You own a binary churn prediction model used in Salesforce Marketing Cloud to trigger retention outreach for a subscription business. The model is a gradient-boosted tree classifier scored weekly, and customers above a 0.50 threshold are sent to a limited retention budget campaign. Churn is rare, so leadership is concerned that the model's headline accuracy looks strong while the campaign is not reducing lost customers as much as expected. You are asked to evaluate whether the model is actually useful on this imbalanced dataset and whether the current threshold is appropriate.

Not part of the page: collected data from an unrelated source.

Crystal	Space group	Functional	net spin moment [μB per atom]
AuCu3-type YbIn3	-	r2SCAN	0.0
ordered MgTe0.5S0.5	I-42d	r²SCAN+rVV10	0.0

r2SCAN gives Ru (elemental ruthenium) (P63/mmc, no. 194) (under a constant hydrostatic tension of 2 GPa, in tension along [2-1-10], other stresses relaxed, stress and strain counted from the hydrostatic state) a strain enthalpy (at 13.8% tensile strain) of 238.1 meV/atom and a strain enthalpy (at 15% tensile strain) of 266.4 meV/atom.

First-principles data

Formula  Symmetry  System  Method  Remark  Result  experiment
C15 CsBi2  -  -  DFT-r2SCAN  -  shear modulus 11 GPa; Young's modulus 29 GPa  -
yttrium cobalt silicide (YCo9Si4)  #140  -  DFT-r2SCAN  the magnetic order is undecided  magnetic moment 0.7 μB per atom  net moment 0.114 μB/atom (roughly, at 2 K, from an Arrott plot of magnetisation, on a polycrystal)
boron nitride (BN)  #160  -  vdW-DF-cx  -  formation energy -1.3 eV per atom  BN (phase not stated): formation enthalpy -254.4 kJ/mol (298 K)
tantalum dinitride (TaN2)  #12  -  DFT-r2SCAN  -  density 11.47 g/cm³; cohesive energy 6.81 eV/atom; states at Fermi level 0.009 per eV per atom  -
potassium hexaiodorhenate (K2ReI6)  #14  -  DFT-PBE  -  density 4.45 g/cm³; energy above competing phases 51 meV/atom; cohesive energy 2.59 eV/atom  -
Na-Au-Al compound Na2Au3Al  #166  -  DFT-r2SCAN  -  volume 19 Å³ per atom  -
NaYbTeBr  #123  -  r²SCAN+rVV10  -  magnetic moment 0.0 μB per atom  -
orthorhombic barium carbonate  #62  -  DFT-HSE06  -  volume 15 Å³ per atom  volume 15.23 Å³/atom (298 K, diffraction)
potassium strontium beryllium fluoride (K2SrBe2F8)  #166  -  DFT-r2SCAN  -  volume 13 Å³ per atom  -
gallium chromium selenide (GaCrSe3)  #164  -  r²SCAN+rVV10  -  volume 23 Å³ per atom  GaCrSe3 (Pnma): volume 23.41 Å³/atom (diffraction)
Na3(BF4)I2  #113  -  DFT-PBE  -  density 3.05 g/cm³; energy above competing phases 20 meV/atom; cohesive energy 3.94 eV/atom  -
lanthanum platinum silicide (La2PtSi3)  #20  -  the RPA on formation and cohesion (on PBEsol's orbitals)  -  formation energy by the RPA -0.99 eV per atom  -
mercury platinum iodide (HgPt2I6)  #14  -  r²SCAN+rVV10  -  calculated band gap 1.6 eV  -
RaPbSe2  Fm-3m  -  DFT-HSE06  -  calculated band gap 1.4 eV  -
tellurium dioxide (TeO2)  #152  -  DFT-r2SCAN  -  formation energy -1.1 eV per atom  TeO2 (P41212): formation enthalpy -322.6 kJ/mol (298 K)
Sr3Ga2O5(OH)2  #12  treated as non-magnetic  r²SCAN+rVV10  -  density 5.26 g/cm³; cohesive energy 4.99 eV/atom  -
Mg-Pd-Pt-Cu compound Mg3Pd4Pt2Cu3  #115  -  DFT-r2SCAN  -  bulk modulus 147 GPa  -
aluminum phosphate (AlPO4)  #12  -  r²SCAN+rVV10  -  density 2.36 g/cm³; cohesive energy 5.97 eV/atom  AlPO4 (phase not stated): density 2.56 g/cm³ (296 K)
calcium perrhenate (CaRe2O8)  #164  -  optB86b-vdW  -  formation energy -2.1 eV per atom  -
lead selenide (PbSe)  #88  -  r²SCAN+rVV10  -  magnetic moment 0.0 μB per atom  -
Lu2HgTe4  P-3m1  -  r²SCAN+rVV10  -  magnetic moment 0.0 μB per atom  -
potassium lutetium vanadium oxide (K6Lu5VO12)  #164  -  r²SCAN+U  -  formation energy -2.9 eV per atom  -
Sr2MnCd2As2O2  #139  -  DFT-r2SCAN  -  largest atomic moment 4.01 μB; magnetisation 0.00 T; lead of parallel spins over the best other order -27 meV per magnetic atom  -
magnesium cadmium tungsten oxide (MgCd2WO6)  #146  -  r²SCANh  -  magnetic moment 0.0 μB per atom  -
CrPSe3  C2/m  -  DFT-r2SCAN  -  volume 24 Å³ per atom  -
tantalum oxynitride (TaON)  #29  treated as non-magnetic  DFT-PBE  -  formation energy -1.8 eV per atom  -
α-Hg3S2Cl2  -  -  r²SCAN+rVV10  -  density 6.85 g/cm³; energy above competing phases -62 meV/atom; cohesive energy 2.13 eV/atom  density 6.89 g/cm³ (corderoite (α), cubic)
ordered Hf0.5Zr0.5CuP  #164  -  DFT-r2SCAN  -  density 8.50 g/cm³; cohesive energy 5.30 eV/atom; states at Fermi level 0.21 per eV per atom  -
magnesium tantalum sulfide (MgTa2S4)  #12  -  DFT-r2SCAN  -  shear modulus 54 GPa; Young's modulus 135 GPa  -
Hf3InN  Pm-3m  -  DFT-PBE  -  density 12.30 g/cm³; cohesive energy 6.06 eV/atom; states at Fermi level 0.60 per eV per atom  -
Ti-Pt compound TiPt  #63  -  DFT-PBE  -  bulk modulus 183 GPa  -
BeAl2TiO6  P-1  -  DFT-HSE06  -  calculated band gap 4.8 eV  -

| Metric | Validation Set |
|---|---|
| Positive class rate (churn) | 4.0% |
| Accuracy | 96.1% |
| Precision | 0.41 |
| Recall | 0.28 |
| F1 Score | 0.33 |
| AUC-ROC | 0.87 |
| Customers flagged for outreach | 2,700 / 50,000 |
| True churners caught | 560 / 2,000 |
| Confusion matrix count | Value |
| ----------------------- | ------- |
| TP | 560 |
| FP | 2,140 |
| FN | 1,440 |
| TN | 45,860 |
How would you evaluate this model given the class imbalance, and what would you recommend to decide whether to keep the current threshold, change the operating point, or use a different evaluation approach?